Sponsors will now be lining up to get on board with Raducanu, who will undoubtedly become the 'it' girl of tennis.
And according to renowned publicist Borkowski, who has worked with the likes of Michael Jackson and Led Zeppelin, Raducanu has the potential to earn $1 billion on and off the court.
“Potentially, I see her as a billion dollar girl,” he told The Sun. “She’s everything that is really positive about the new icons that this age has got to throw up.
“In the conflicting culture wars, here we have someone who is young, incredibly talented, has a multicultural background.
"Everything about her is what every brand would like to get their hands on right now.
"The way she handled the Wimbledon incident, the way she’s come back, the way she tackles interviews, the way the crowd responds to her, the way she plays the game … if she is as good as the form suggests the sky is the limit.
“You get a sense with Emma that she’s got a really powerful personality to go along with the talent.”
Sports marketing consultant Tim Crow told The Guardian: “I haven’t had this many calls from clients, major brands, who are interested in her since Lewis Hamilton broke through in Formula One.
“As far as brand appeal is concerned I think you can draw parallels with Naomi Osaka. Because of the multicultural aspect of her heritage she is able to resonate in so many markets.
“She is a world citizen: she appeals so far beyond a typical white, British, middle-class female tennis player.”
Major warning for Emma Raducanu amid increased spotlight
And according to former coach Mark Petchey, Raducanu's stunning US Open triumph showed the British teenager can "rule the world" of women's tennis.
Petchey believes Raducanu could emulate the sustained success of former men's World No.1 Andy Murray, who has also worked with the coach.
"From the first day that I met her at the National Tennis Centre, she does have something a little bit special," Petchey told ITV on Monday.
"I can't really explain it in a scientific way, when I've worked with Andy Murray for a year as well and obviously watching Andy from 16, he also had this ability to be able to pick up a tennis ball and in a sport that is played in fractions of seconds that allows you to do very special things, and Emma has that.
"I think everything could be improved; I think her service is still a work in progress. I think her net game is going to get even better as you get a greater understanding of where to be.
"I think her room for improvement is not just incremental gains, I think they are substantial and I honestly think she is going to rule the world."
However Virginia Wade, the last British woman to win a grand slam singles title in 1977, warned that dealing with an increased amount of exposure could be the most difficult change for Raducanu.
Osaka won the US Open early in her career and has since struggled with the level of scrutiny of the modern-day athlete.
The 23-year-old is currently taking a break from tennis, with no date set for her return.
Raducanu, who was born in Canada to parents from Romania and China and moved to Britain as a toddler, now has to negotiate the same relentless spotlight that comes with her ground-breaking success.
Asked how she should handle the new level of fame, Wade told the BBC: "That is probably the hardest thing these days, to handle that and so she's got to have very good advice on that.
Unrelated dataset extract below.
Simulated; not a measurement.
{"formula": "LiSc2TaN4", "space_group": "Fmm2", "property": "relaxed structure and formation energy", "method": {"name": "r²SCAN", "program": "dft", "known_error": "On compounds other than oxides and halides in our tests, it missed measured formation enthalpies by 0.06 eV per atom and volumes by 1.6% on average. Its competing phases and elements may have used any of our builds. Put on one zero, their energies agreed within 0.13 meV per atom in nine of ten, but about one magnetic run in fifty ended in another state."}, "notes": ["A learned potential took the relaxation's first steps, and DFT finished it. No distortion of lower symmetry was looked for, except any that an order of spins or orbitals brings, so the crystal may be unstable against one.", "The values with spin–orbit coupling rest on a further run, with no atom moved. All the others leave it out.", "The hull is built from a list of measured and predicted phases of these elements, in the same method. Most of those were relaxed by a learned potential and then loosely by DFT, which in a few left the potential's cell as it was.", "In our tests the cohesive energies of 22 transition metals missed by 0.4 eV per atom on average, and a compound carries its elements' errors in proportion.", "A label such as N1 counts that element's sites, in the structure's order.", "The formation energy is relative to bcc Li, hcp Sc (ferromagnetic in r²SCAN, unlike the real metal; the moments lower that metal by about 40 meV per Sc atom), bcc Ta and N₂ molecules.", "Our list of phases has no other structure of this formula, so none was compared."], "values": {"formation_energy_eV_per_atom": -1.72, "energy_above_hull_meV_per_atom": 7, "cohesive_energy_eV_per_atom": 6.31, "band_gap_eV": 0.79, "gap_is_direct": false, "least_direct_gap_eV": 1.17, "density_g_per_cm3": 6.39, "volume_Å3_per_atom": 10.84, "magnetic_order": "none", "formation_energy_with_spin_orbit_eV_per_atom": -1.719, "band_gap_with_spin_orbit_eV": 0.79, "least_direct_gap_with_spin_orbit_eV": 1.16, "dimensions_of_bonding": 3, "is_polar": true, "nearest_neighbours_Å": {"Ta–N": 2.0, "Li–N": 2.17, "Sc–N": 2.18}, "neighbours": {"Li": "6 N (2 at 2.17, 2 at 2.20 and 2 at 2.48 Å) [LiN₆ octahedron, uneven bonds, angles 86 to 94°]", "Sc": "6 N (2 at 2.18, 2 at 2.21 and 2 at 2.27 Å), 4 Ta (2 at 3.08 and 2 at 3.23 Å), 4 Sc at 3.09 Å and 4 Li at 3.15 Å [ScN₆ octahedron, angles 83 to 96°]", "Ta": "6 N (2 at 2.00, 2 at 2.07 and 2 at 2.38 Å), 3 Li (1 at 2.93 and 2 at 3.09 Å) and 8 Sc (4 at 3.08 and 4 at 3.23 Å) [TaN₆ octahedron, uneven bonds, angles 84 to 98°]", "N1": "1 Ta at 2.07 Å, 4 Sc (2 at 2.18 and 2 at 2.21 Å) and 1 Li at 2.48 Å", "N2": "2 Ta at 2.00 and 2.38 Å, 2 Li at 2.17 and 2.20 Å and 2 Sc at 2.27 Å"}, "lowest_mixture_of_other_formulas": [{"formula": "ScN", "space_group": "Fm-3m", "share_of_atoms": 0.5, "formation_energy_eV_per_atom": -2.18, "structure_is_from": "the Materials Project"}, {"formula": "LiTaN2", "space_group": "I4_1/amd", "share_of_atoms": 0.5, "formation_energy_eV_per_atom": -1.276, "structure_is_from": "the Materials Project"}], "energy_above_that_mixture_meV_per_atom": 7}, "structure": {"cell": {"a": 6.178, "b": 9.078, "c": 6.182}, "sites": [["Li", "4a", 0, 0, 0], ["Sc", "8b", 0.25, 0.25, 0.2491], ["Ta", "4a", 0, 0, 0.4734], ["N", "8c", 0, 0.2268, 0.5021], ["N", "8d", 0.243, 0, 0.2605]], "relaxed_in": "r²SCAN", "before_relaxation": {"source": "a calculated one from the Alexandria database", "space_group": "Fmm2", "cell": {"a": 6.213, "b": 9.116, "c": 6.217}, "sites": [["Li", "4a", 0, 0, 0], ["Sc", "8b", 0.25, 0.25, 0.2488], ["Ta", "4a", 0, 0, 0.4735], ["N", "8c", 0, 0.2277, 0.5016], ["N", "8d", 0.2436, 0, 0.2601]]}}, "notes_on_the_results": {"notes": ["Through its 6 N, Li shares edges with 8 Sc and 4 Ta, and corners with 4 Li (Li–N–Li 176°) and 2 Ta. Through its 6 N, Sc shares edges with 4 Li, 4 Sc and 4 Ta, and corners with 6 Sc (Sc–N–Sc 169 to 176°). Through its 6 N, Ta shares edges with 4 Li and 8 Sc, and corners with 2 Li and 4 Ta (Ta–N–Ta 173°).", "No moments survive from a start with parallel spins.", "The band gap is indirect, from the zone-boundary point k = (1, 0, 0) to Γ. The least direct gap lies at Γ. Here k is in the reciprocal axes of the conventional cell.", "At its size, the gap in r²SCAN is typically 20 to 40% too narrow, by our tests, and can be under half the real one."]}, "run_times": {"relaxation_and_ground_state": ["The learned potential PET-MAD, first guess at the structure, which DFT may not use (8 atoms): 14 s on 4 vCPUs (AMD EPYC).", "r²SCAN single point, 4 runs (8 atoms): from 9 s (128 k-points) to 22 s (432 k-points) on 4 vCPUs (Intel Xeon), summing to 63 s.", "r²SCAN relaxation (8 atoms, 200 k-points, 8 steps): 27 s on 4 vCPUs (Intel Xeon).", "r²SCAN single point with band energies, 2 runs (8 atoms, 245 k-points): 12 s (bands at 29 k-points) and 41 s (bands at 251 k-points) on 4 vCPUs (Intel Xeon).", "r²SCAN+SOC single point with band energies (8 atoms, 128 k-points, bands at 10 k-points): 25 s on 4 vCPUs (Intel Xeon).", "Together these used 12 vCPU-minutes."]}}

"Just not to do too much and not to play too much because you don't want to play that much when there's so much expectation on you and then you get stale or you lose your motivation, so that is a balance that's difficult to get.
"I think for Emma, she needs to understand just how good she really is, but you have to constantly work at that to maintain it, she has to have that self-belief — if you believe that you're better than the others, you're going to beat them."